Dr Stephen Smith: Visiting Tutor in Roman Archaeology and Art at Royal Holloway, University of London and co-organiser of a project called ‘Remembering the Romans in the Middle East and North Africa’.

Lucy Coren: MA Student at University of Kent and Mobilizer for Playing Identities, a project using the Pan Speech online collaboration tools to mash-up European theatrical traditions.

Alice Mukaka: PhD Candidate at UEL, who recently organised the seminar “The Role of Rights Activism, Academia and Performing Arts Practices: A conversation” as part of the programming connected to the play Nine Lives by Zodwa Nyoni at the Arcola Theatre.

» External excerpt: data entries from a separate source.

Relaxed point defects in LiCu4BeMg9Ga5Te20 (I-4)

Each is one defect in a periodic cell, named by the atoms that it adds and removes. Nearby atoms may have rearranged, and its site needn't be the most stable one. Unless it was free, the lattice is the bulk crystal's, which may come from another functional.

One interstitial Be atom (Be3Cu8Ga10Li2Mg18Te40, charge +1, atomic moments summing to 0.6 μB), relaxed in r2SCAN+rVV10:
81
Lattice="0 0 12.2902 13.8947 0 0 0 13.8947 0" pbc="T T T"
Mg 4.178 1.314 0.032
Cu 8.337 2.871 0.016
Cu 2.863 5.546 0.043
Cu 10.98 8.422 0.043
Mg 9.685 12.537 0.006
Mg 12.612 4.248 0.103
Te 4.907 6.424 1.334
Te 9 7.454 1.308
Te 6.4 2.031 1.491
Te 10.361 3.468 1.49
Te 13 9.089 1.499
Te 3.545 10.465 1.463
Te 7.446 11.875 1.458
Te 11.891 13.185 1.536
Te 1.938 0.825 1.575
Te 0.923 4.85 1.608
Mg 5.541 4.215 2.95
Ga 4.194 8.414 2.947
Mg 8.314 9.671 2.895
Ga 9.726 5.518 2.991
Ga 6.959 0.002 3.071
Mg 13.874 6.992 3.095
Ga 12.48 11.157 3.094
Mg 2.785 12.574 3.117
Mg 11.157 1.382 3.196
Ga 1.373 2.793 3.212
Te 7.685 4.966 4.536
Te 6.191 8.976 4.532
Te 10.415 10.453 4.545
Te 11.755 6.029 4.62
Te 2.159 7.896 4.553
Te 8.979 0.511 4.686
Te 3.472 3.4 4.657
Te 0.596 11.865 4.695
Te 4.936 13.398 4.675
Te 13.308 2.086 4.883
Mg 2.833 5.681 6.025
Mg 8.208 2.761 6.057
Li 6.868 6.953 6.136
Mg 11.131 8.283 6.102
Cu 1.46 9.872 6.07
Mg 5.637 11.158 6.132
Cu 9.795 12.397 6.089
Be 0.012 13.854 6.068
Cu 4.123 1.435 6.187
Cu 12.465 4.13 6.338
Te 11.913 13.158 7.318
Te 2.046 0.53 7.42
Te 13.396 9.032 7.52
Te 8.9 7.808 7.648
Te 3.414 10.43 7.636
Te 6.069 2.188 7.72
Te 10.377 3.582 7.71
Te 0.605 4.975 7.657
Te 7.843 11.802 7.687
Te 4.88 6.217 7.776
Ga 10.968 1.196 9.019
Be 12.419 4.262 9.021
Mg 1.576 2.708 9.063
Mg 12.525 11.144 9.087
Ga 2.744 12.488 9.102
Mg 6.918 0.014 9.249
Ga 0.147 7.14 9.173
Ga 5.531 4.206 9.326
Mg 9.493 5.719 9.277
Ga 8.328 9.767 9.283
Mg 4.208 8.386 9.36
Te 13.089 2.321 10.443
Te 11.923 6.286 10.579
Te 10.429 10.33 10.748
Te 0.71 12.001 10.687
Te 4.75 13.017 10.721
Te 8.992 0.865 10.836
Te 3.499 3.558 10.835
Te 2.045 7.537 10.9
Te 7.479 4.916 10.985
Te 6.409 9.005 10.96
Li 13.828 0.226 12.176
Cu 5.522 11.061 12.231
Be 6.936 6.955 12.287
Mg 1.301 9.826 12.28

One interstitial Ga atom (Be2Cu8Ga11Li2Mg18Te40, charge +3), relaxed in r2SCAN+rVV10:
81
Lattice="0 0 12.2902 13.8947 0 0 0 13.8947 0" pbc="T T T"
Mg 12.585 4.149 0.018
Be 6.942 6.949 0.014
Cu 10.97 8.416 0.038
Mg 4.279 1.016 0.24
Mg 1.22 9.964 0.246
Te 4.851 6.37 1.219
Te 8.972 7.485 1.348
Te 7.475 11.911 1.437
Te 6.49 2.017 1.451
Te 10.377 3.455 1.518
Te 0.966 4.788 1.457
Te 3.577 10.467 1.502
Te 1.967 0.689 1.601
Te 12.922 9.1 1.596
Te 11.897 13.127 1.61
Mg 5.589 4.208 2.886
Ga 4.159 8.336 2.902
Mg 8.31 9.716 2.92
Ga 9.705 5.513 2.975
Mg 0.01 6.921 2.998
Ga 7.02 0.013 3.083
Ga 1.474 2.766 3.11
Mg 11.182 1.371 3.203
Ga 12.417 11.133 3.207
Mg 2.772 12.505 3.262
Te 7.687 4.93 4.54
Te 2.133 7.848 4.53
Te 6.157 8.908 4.479
Te 3.532 3.393 4.606
Te 11.776 6.053 4.563
Te 9.014 0.514 4.706
Te 10.358 10.478 4.66
Te 4.991 13.385 4.678
Te 13.425 2.053 4.786
Te 0.529 11.836 4.801
Cu 12.37 4.01 5.981
Mg 2.746 5.618 5.985
Cu 4.136 1.422 6.136
Mg 8.385 2.786 6.109
Li 6.909 6.953 6.083
Mg 11.002 8.219 6.106
Cu 1.413 9.796 6.078
Mg 5.674 11.111 6.071
Be 0.023 13.876 6.11
Cu 9.811 12.46 6.188
Te 2.088 0.502 7.398
Te 11.875 13.361 7.432
Te 13.307 8.972 7.472
Te 3.421 10.411 7.545
Te 6.129 2.132 7.62
Te 10.573 3.507 7.685
Te 7.847 11.705 7.679
Te 0.629 4.932 7.805
Te 8.858 7.656 7.76
Te 4.767 6.153 7.979
Mg 12.451 11.142 9.018
Ga 11.148 1.376 9.108
Ga 2.771 12.442 9.053
Mg 1.329 2.452 9.15
Ga 13.651 7.132 9.238
Mg 7 13.866 9.171
Mg 9.713 5.575 9.34
Ga 8.374 9.72 9.311
Ga 5.768 4.008 9.361
Mg 4.259 8.605 9.421
Ga 2.66 5.492 9.454
Te 0.747 11.803 10.578
Te 4.801 12.993 10.639
Te 9.117 0.884 10.698
Te 13.109 1.94 10.756
Te 3.57 3.319 10.786
Te 1.918 7.692 10.819
Te 10.434 10.367 10.769
Te 11.828 6.432 10.923
Te 7.573 4.9 11.017
Te 6.452 9.017 11.012
Cu 2.833 5.525 12.011
Cu 5.531 11.098 12.238
Cu 8.441 2.822 12.253
Mg 9.729 12.586 12.288
Li 0.002 13.764 12.254

Te in place of one Li atom (Be2Cu8Ga10LiMg18Te41, charge -1), loosely relaxed in r2SCAN+rVV10:
80
Lattice="0 0 12.2902 13.8947 0 0 0 13.8947 0" pbc="T T T"
Mg 4.152 1.32 0.015
Cu 2.875 5.52 0.047
Cu 11.106 8.394 0.045
Mg 12.804 4.106 0.147
Mg 9.825 12.587 0.071
Te 4.949 6.393 1.307
Te 9.037 7.474 1.308
Te 6.439 1.979 1.432
Te 7.496 11.865 1.417
Te 10.427 3.416 1.471
Te 3.547 10.391 1.501
Te 12.096 13.122 1.53
Te 13.043 9.088 1.617
Te 2.136 0.716 1.796
Te 1.024 4.891 1.756
Mg 5.497 4.153 2.891
Ga 9.726 5.476 2.93
Mg 8.32 9.663 2.899
Ga 4.214 8.336 2.973
Mg 11.204 1.288 3.135
Ga 6.924 13.844 3.051
Mg 0.017 7 3.207
Ga 12.448 11.149 3.163
Ga 1.469 2.766 3.28
Mg 2.764 12.381 3.3
Te 7.634 4.964 4.433
Te 6.22 8.953 4.55
Te 8.965 0.456 4.622
Te 11.712 6.025 4.598
Te 2.22 7.877 4.643
Te 10.382 10.403 4.6
Te 3.538 3.394 4.746
Te 4.942 13.347 4.739
Te 13.327 2.026 4.843
Te 0.521 11.827 4.864
Mg 8.021 2.701 5.924
Cu 9.736 12.373 6.094
Cu 12.446 4.079 6.162
Mg 2.829 5.658 6.178
Li 7.051 6.948 6.154
Mg 11.136 8.246 6.161
Cu 1.437 9.809 6.18
Mg 5.624 11.096 6.176
Be 13.874 13.882 6.166
Cu 4.042 1.369 6.261
Te 10.222 3.435 7.362
Te 11.799 13.193 7.402
Te 1.968 0.541 7.565
Te 0.59 4.917 7.575
Te 13.382 8.925 7.621
Te 3.412 10.413 7.697
Te 7.841 11.671 7.723
Te 6.031 2.109 7.752
Te 5.026 6.2 7.752
Te 9.044 7.619 7.83
Ga 10.711 1.227 8.8
Mg 12.552 11.095 9.15
Ga 0.022 6.897 9.227
Ga 2.637 12.425 9.194
Mg 6.839 13.787 9.236
Mg 1.326 2.683 9.289
Ga 5.602 4.192 9.344
Ga 8.402 9.655 9.347
Mg 9.871 5.418 9.367
Mg 4.214 8.305 9.352
Te 12.441 2.753 9.869
Te 8.983 0.792 10.724
Te 3.532 3.569 10.794
Te 2.036 7.455 10.84
Te 10.44 10.356 10.824
Te 0.673 11.931 10.803
Te 4.698 12.97 10.766
Te 11.973 6.419 10.945
Te 7.597 4.885 10.959
Te 6.413 8.96 10.969
Te 0.206 1.667 11.811
Cu 8.415 2.816 12.26
Be 7.01 6.918 12.278
Mg 1.301 9.706 12.263
Cu 5.527 11.016 12.262

Te in place of one Li atom (Be2Cu8Ga10LiMg18Te41, charge -3), loosely relaxed in r2SCAN+rVV10:
80
Lattice="0 0 12.2902 13.8947 0 0 0 13.8947 0" pbc="T T T"
Mg 4.171 1.385 0.012
Mg 9.849 12.663 0.059
Te 12.295 13.523 0.889
Te 4.891 6.41 1.274
Te 9.028 7.527 1.265
Te 13.128 8.985 1.35
Te 7.378 12.047 1.262
Te 6.444 2.106 1.408
Te 3.481 10.436 1.416
Te 1.983 0.736 1.47
Te 10.394 3.432 1.527
Te 0.915 4.74 1.513
Mg 8.399 9.894 2.708
Mg 5.562 4.253 2.921
Ga 9.727 5.541 2.919
Mg 13.878 6.93 2.942
Ga 4.098 8.38 2.915
Te 11.002 11.874 2.864
Ga 6.962 0.073 3.027
Mg 11.232 1.036 3.008
Ga 1.436 2.674 3.085
Mg 2.773 12.562 3.116
Ga 12.668 9.993 3.977
Te 6.175 9.016 4.311
Te 7.685 5.05 4.513
Te 11.743 6.057 4.536
Te 2.09 7.872 4.542
Te 3.476 3.424 4.586
Te 4.973 13.39 4.639
Te 8.946 0.651 4.662
Te 13.325 1.981 4.708
Te 0.719 11.906 4.809
Te 9.512 10.375 5.135
Mg 11.28 8.447 5.937
Cu 12.5 4.055 6.009
Mg 5.82 11.142 6.044
Cu 4.116 1.444 6.106
Mg 8.266 2.873 6.095
Mg 2.795 5.678 6.065
Li 7.082 7.171 6.085
Be 0.067 13.876 6.082
Cu 1.536 9.871 6.166
Cu 9.601 12.671 6.329
Te 2.067 0.609 7.426
Te 11.856 13.334 7.413
Te 0.548 4.956 7.497
Te 10.521 3.492 7.577
Te 5.014 6.262 7.633
Te 13.443 9.027 7.615
Te 3.579 10.449 7.589
Te 6.063 2.218 7.656
Te 9.118 7.721 7.778
Te 7.72 11.867 7.934
Mg 1.387 2.792 9.025
Ga 2.747 12.484 9.032
Ga 11.198 1.43 9.071
Mg 12.576 11.209 9.132
Ga 5.55 4.257 9.25
Ga 0.022 6.959 9.153
Mg 6.881 0.16 9.34
Mg 9.738 5.539 9.314
Mg 4.257 8.364 9.278
Ga 8.434 9.73 9.332
Te 13.225 1.958 10.621
Te 9.14 0.95 10.679
Te 3.488 3.575 10.71
Te 2.073 7.471 10.729
Te 0.801 12.051 10.671
Te 4.71 13.083 10.708
Te 11.937 6.336 10.777
Te 10.474 10.385 10.817
Te 7.513 4.943 10.924
Te 6.418 9.014 10.943
Mg 1.317 9.76 12.103
Cu 8.445 2.907 12.231
Mg 12.602 4.08 12.242
Cu 11.096 8.311 12.211
Cu 5.428 11.073 12.173
Cu 2.846 5.529 12.255
Be 6.962 6.979 12.272

Te in place of one Li atom (Be2Cu8Ga10LiMg18Te41, charge -2, atomic moments summing to 0.6 μB), loosely relaxed in r2SCAN+rVV10:
80
Lattice="0 0 12.2902 13.8947 0 0 0 13.8947 0" pbc="T T T"
Mg 4.181 1.342 0.014
Cu 2.856 5.536 0.002
Te 12.235 13.864 0.629
Te 4.903 6.423 1.303
Te 9.003 7.559 1.285
Te 7.427 11.999 1.318
Te 6.439 2.065 1.431
Te 13.076 8.919 1.376
Te 3.493 10.449 1.439
Te 1.962 0.71 1.457
Te 10.358 3.475 1.512
Te 0.911 4.725 1.518
Te 11.181 12.168 2.576
Mg 8.439 9.874 2.825
Mg 5.568 4.233 2.923
Ga 9.71 5.574 2.919
Ga 4.179 8.413 2.93
Ga 6.969 0.041 3.048
Mg 11.22 1.152 2.988
Mg 0.053 6.906 2.983
Ga 1.443 2.655 3.079
Mg 2.76 12.571 3.123
Ga 12.686 10.29 3.753
Te 6.241 9.046 4.396
Te 7.689 5.032 4.516
Te 11.768 6.052 4.522
Te 2.159 7.883 4.549
Te 3.467 3.424 4.578
Te 4.947 13.399 4.646
Te 8.965 0.591 4.676
Te 13.334 1.973 4.707
Te 0.737 11.896 4.89
Te 10.093 10.259 5.005
Cu 12.505 4.047 6.001
Be 0.052 0.004 6.123
Cu 4.089 1.455 6.106
Mg 8.248 2.831 6.078
Mg 2.785 5.66 6.071
Li 6.988 7.094 6.098
Mg 5.669 11.147 6.081
Cu 1.529 9.819 6.186
Cu 9.735 12.526 6.206
Mg 11.171 8.118 6.268
Te 11.865 13.339 7.431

Dr Vivienne Lachs: Teacher, Yiddishist and singer, Vivi sings Yiddish popular songs with local bands, leads walking tours of the East End and is currently working on a post-doctoral project connected to Kayo’s residency.

 

Research Forum: ‘Create Dangerously’

 

The first formal meeting of the project took place on the evening of Wednesday 3rd February. Those present set out their motivations for involvement and relevant personal research as well as their hopes and expectations from the project.

Kayo’s introduction to his residency highlighted his desire to create new work during the project, focusing on creative and critical hybridity. He opened with an example of what he thought this might look like: a poem by Li Young Lee entitled ‘Self-Help For Fellow Refugees’.

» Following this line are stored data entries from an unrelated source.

Al 6.328 1.203 -8.549
Al -0.009 4.875 -8.531
Al 4.22 4.868 -8.539
Al 2.1 8.526 -8.549
Pt -10.459 -3.607 -7.734
Al -6.333 -8.511 -7.041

Dr. Emma Cox then offered a critical response to one of Kayo’s poems ‘Naturalised Citizens’. Her discussion focused on the relationship between language and power, quoting from Rowan Williams’ lecture,  ‘War, Words and Reason’ .  In reference to this, she initially used her own experience in visa application to explain how bureaucratic language and closed yes/no questions limit reality into a financial discourse of accept and reject. This is an issue in terms of individual self-expression as it blocks response.

She addressed the language of power and explored the attempt to emotionally conceptualise a hyper-rational bureaucratic language. Giving the recent quote ‘swarm/bunch of migrants’ as an example, she revealed how this, apparently flippant, use of metaphorical language perpetuates an image of migration and ultimately blocks any discussion into the credibility of this image. She was encouraged by the opportunity in the project to create new ways to respond to migration; focussing on liberation of expression.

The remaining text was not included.